2005-08-13

Lev Gonick: Unrealistic

Lev Gonick is CWRU's vice-president of IT. Lev Gonick has a blog. Yesterday, he proposed an idea wherein the Cleveland public school system would be magically revitalized if someone could just deliver 100,000 laptops to the city for $99 a pop. He goes on to describe what this $99 laptop will have to do, but he doesn't go into a lot of detail about how having a laptop is going to help the school system. He leaves it merely at mentioning it "will provide every kid in Cleveland with not only the device but also the communication and software infrastructure to develop, sustain, and advance the informal learning opportunities for young people."

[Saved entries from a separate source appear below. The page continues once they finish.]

Estimates, from a fitted model

# ML-estimated Debye temperature [kelvins]; ML-estimated volume per atom [Å³]
GaO3 is 522 10.8
YSiRu is 342 18.3
LuNi0.408Zn0.272Si3.13 (Cmmm) is 429 16.7
MnPd2Rh is 320 14.5
Ba0.42Ni4Sb9.5Sn2.5 is 252 23
Cd0.2Sb2SnZn0.8 is 231 31
La2ZnNiS6 is 303 21
RuCrSe is 293 15.5
As0.92Sb0.08 is 261 23
ScCo3 is 358 13.0
V5Se4 is 331 16.3
Ba2LiCoGe2 is 208 26
Mn0.6Co0.4 is 430 12.2
Nb0.9Sc0.1 is 260 18.5
Sr0.8Ba0.2Pb3 (P63/mmc) is 132 31
EuTi2P2 is 339 18.8
Cr2FeGe is 470 12.1
Ta2V2.36Si1.64 is 398 14.7
RuSi0.6Ge0.4 is 440 13.3
Sr2Ag is 161 39
Bi2TePd is 155 27
Cr0.9Co0.1 is 556 12.0
NaErGe is 283 24
Ta2Fe3O8 is 406 11.3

SiGe (21.875% Ge)/SiGe (3.125% Ge) heterojunction, (001) orientation, at the in-plane lattice constant of Ge by ML-HSE06+SOC (remark: this method failed a lab check) => VBO (Si<sub>0.78125</sub>Ge<sub>0.21875</sub> relative to Si<sub>0.96875</sub>Ge<sub>0.03125</sub>) 0.08 eV
crystalline ZrC deposited on a-Al<sub>2</sub>O<sub>3</sub>, interfacial oxygen 2 nm⁻² by ML-r²SCAN (remark: a learned potential made the glass) => unrelaxed work of separation 3.18 J m-2
Ba<sub>3</sub>In<sub>2</sub>Sn<sub>6</sub>O<sub>16</sub> in P2<sub>1</sub>/c by ML-r²SCAN => estimated band-gap energy 1.31 eV
langasite-type Sr<sub>3</sub>Al<sub>3</sub>NbSi<sub>2</sub>O<sub>14</sub> by ML-r²SCAN => effective mass of holes 5.1 m₀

Giving cheap computers to children won't educate them in anything other than how to play Quake III and download pornography from the Internet. The biggest problem facing Cleveland's schools isn't a lack of computers. It's that there is an enormous population of blue-collar working families producing blue-collar working clones of themselves, and there is no real interest in educating them first. As soon as families start caring about what their kids do all day, this thing is going to fix itself, and it's exactly this kind of "let's buy them something" attitude which is going to hurt everybody in the pocketbook and help no one in the end. It is faster and easier to just get them some vo-tech training and get them working, and that's the attitude a lot of people have taken. In a lot of ways, Cleveland is like my old high school: being smart is problematic so put down the book, Einstein, and go watch some football.

The $99 laptop is a great idea in terms of making cheap electronics for people who want the technology but don't have a lot of money. Such a laptop would be absolutely wasted on Cleveland until the community reconsiders its attitude towards learning and actually begins to want to change. Foster that want for technology first, then provide it. Anything else is just going to cost me money and I resent that.